The Old Adam likes to pick and choose neighbors. We say it's impossible to love all people. We come up with good reasons for loving some and not others. Usually it's the people we like, who are like us, who can do something for us, that we consider neighbors. And the different, the foolish, the bad people don't deserve our help. Thank God he doesn't use our standard for showing mercy, by the way. And to illustrate the point – Jesus tells the parable of the Good Samaritan.
Of course, Jews and Samaritans generally despised each other – different ethnic and religious backgrounds, rival states neighboring each other. So the parable surprises us that the man who is robbed gets help from the least likely person (so the lawyer would think). And without unpacking the parable's meaning too much – he tells the lawyer, “go and do likewise”. Be a good neighbor. And the lawyer, sadly, continues to miss the point.
What the lawyer should have said, and what we must also confess, is that I CAN'T and I DON'T, and my sinful nature doesn't even WANT to love God or my neighbor. Not with my whole heart, or any of it at all. I can't “Go and do likewise”. And therefore – I cannot be saved. I cannot justify myself. I cannot walk the perfect walk that is required. I'm no saint. I'm not even a very nice guy. I'm certainly no good samaritan.

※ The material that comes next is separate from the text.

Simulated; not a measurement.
{"formula": "Ba3As2O6", "space_group": "P-1", "property": "spin–orbit splittings at the band edges", "method": {"name": "r²SCAN with spin–orbit coupling", "program": "dft", "known_error": "In our tests on 11 semiconductors with no atom heavier than tellurium, r²SCAN's split-off energies were typically 5% under the measured ones (in Carrier and Wei, arXiv:cond-mat/0403409), while its gaps are usually too narrow, and its spin splittings have had only one test against measurement (Sakano et al., arXiv:1205.3005)."}, "notes": ["The bands, and so the gap, were made self-consistent with spin–orbit coupling, with no atom moved.", "The crystal has an inversion, which with time reversal keeps every level twofold, so no band's spins are split.", "Coordinates of k are in the reciprocal axes of the conventional cell.", "The remaining notes are on the crystal's structure and ground state.", "The gap in r²SCAN is typically 20 to 30% too narrow, by our tests."], "values": {"r²SCAN_gap_without_the_coupling_eV": 3.82, "r²SCAN_gap_with_the_coupling_eV": 3.82, "valence_top_at": "zone-boundary point k = (0.5, −0.5, 0.5)", "conduction_bottom_at": "near k = (0.29, 0.29, −0.04)", "valence_spin_splitting_meV": 0, "valence_spin_splitting_coefficient_α_eV_Å": 0, "conduction_spin_splitting_meV": 0, "conduction_spin_splitting_coefficient_α_eV_Å": 0}, "structure": {"cell": {"a": 5.894, "b": 9.458, "c": 12.13, "alpha": 104.24, "beta": 90.29, "gamma": 107.35}, "sites": [["Ba", "1a", 0, 0, 0], ["Ba", "2i", 0.1362, 0.2803, 0.7954], ["Ba", "2i", 0.2296, 0.3894, 0.2065], ["Ba", "2i", 0.3932, 0.7867, 0.4595], ["Ba", "2i", 0.4888, 0.9705, 0.8018], ["As", "2i", 0.0387, 0.0838, 0.3677], ["As", "2i", 0.2394, 0.5003, 0.5978], ["As", "2i", 0.3231, 0.6663, 0.9966], ["O", "2i", 0.0148, 0.5651, 0.3288], ["O", "2i", 0.0338, 0.0842, 0.2195], ["O", "2i", 0.0851, 0.7451, 1.0012], ["O", "2i", 0.2111, 0.9576, 0.3575], ["O", "2i", 0.2559, 0.0374, 0.6384], ["O", "2i", 0.373, 0.6777, 0.1415], ["O", "2i", 0.3673, 0.6942, 0.6757], ["O", "2i", 0.4212, 0.414, 0.6571], ["O", "2i", 0.4363, 0.1752, 0.0189]], "relaxed_in": "r²SCAN", "starting_structure": "a guess, made by putting other elements into another crystal's structure, and relaxing or resizing it with learned potentials"}, "ground_state": {"method": "r²SCAN", "program": "dft", "energy_above_hull_meV_per_atom": 0, "magnetic_order": "none"}, "notes_on_the_results": {"notes": ["Without the coupling, neither edge is a threefold level that lies clear of the other bands, so no split-off energy is given."]}, "run_times": {"this_property": ["r²SCAN+SOC single point with band energies (33 atoms, 16 k-points, with a search for the band edges over many further k-points): 52 s on 16 vCPUs (AMD EPYC)."]}}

But Jesus is. Here's the not-so-secret secret of this parable. Jesus is the Good Samaritan if there ever was one. He finds us beaten and bloodied (and worse really) by our own sins, by the devil, by the sinful world. He picks us up, cares for us. Has compassion on us (a common refrain in Luke's Gospel is Jesus having compassion). And Jesus gives of himself – but far more than his own oil and wine, his own donkey and silver coins. He gives his very self – his own life – his own body and blood for our healing and restoration, even for our justification.
Like the Samaritan, he also departs, leaving us in the good hands of his Holy Spirit and with the ongoing nurture of his word and his sacraments. And like the Samaritan he promises to return and settle accounts, and to make all things right.
Only by faith in the Good Samaritan who saved us do we begin to be one to others – to reflect and share the love of Christ for our neighbor. The lawyer never got this far with Jesus – he wanted to do it on his own. But in Christ, by his Spirit, his people are first saved and then empowered to “go and do likewise”.
But now it's different. Loving our neighbor is a joy not a burden. And it happens truly out of love, not out of obligation and fear. Sure, we never do it perfectly, even with Christ, but he perfects our imperfect love of neighbor. He makes our good deeds acceptable and pleasing to God. And this fine distinction is an important one. Jesus says, “apart from me you can do nothing”. But in Christ, in constant repentance and faith, he can do great things through us.
So. Christ, by his perfect life and perfect death and glorious resurrection – has made us like himself. He has made us holy and righteous, and won for us victory over death. So, too, by His sanctifying Spirit, does he promise to make us like himself in all things. That He who has begun a good work in you will bring it to completion.
As we grow in God's word and in our understanding of just how helpless we are, may we learn to rely on Christ all the more – who binds up our wounds and brings us to safety. And who bids us, in faith, to “go and do likewise”, for he has first loved us.
“First we kill all the lawyers” – how about instead, first the law must kill us. So that we see our sin, and our predicament. Confess. Repent. And then see the One who fulfills the law perfectly rescues us and resurrects us and pays for everything we need. Receive his love and mercy. And then, go and do likewise. For his sake, and in his name. Amen.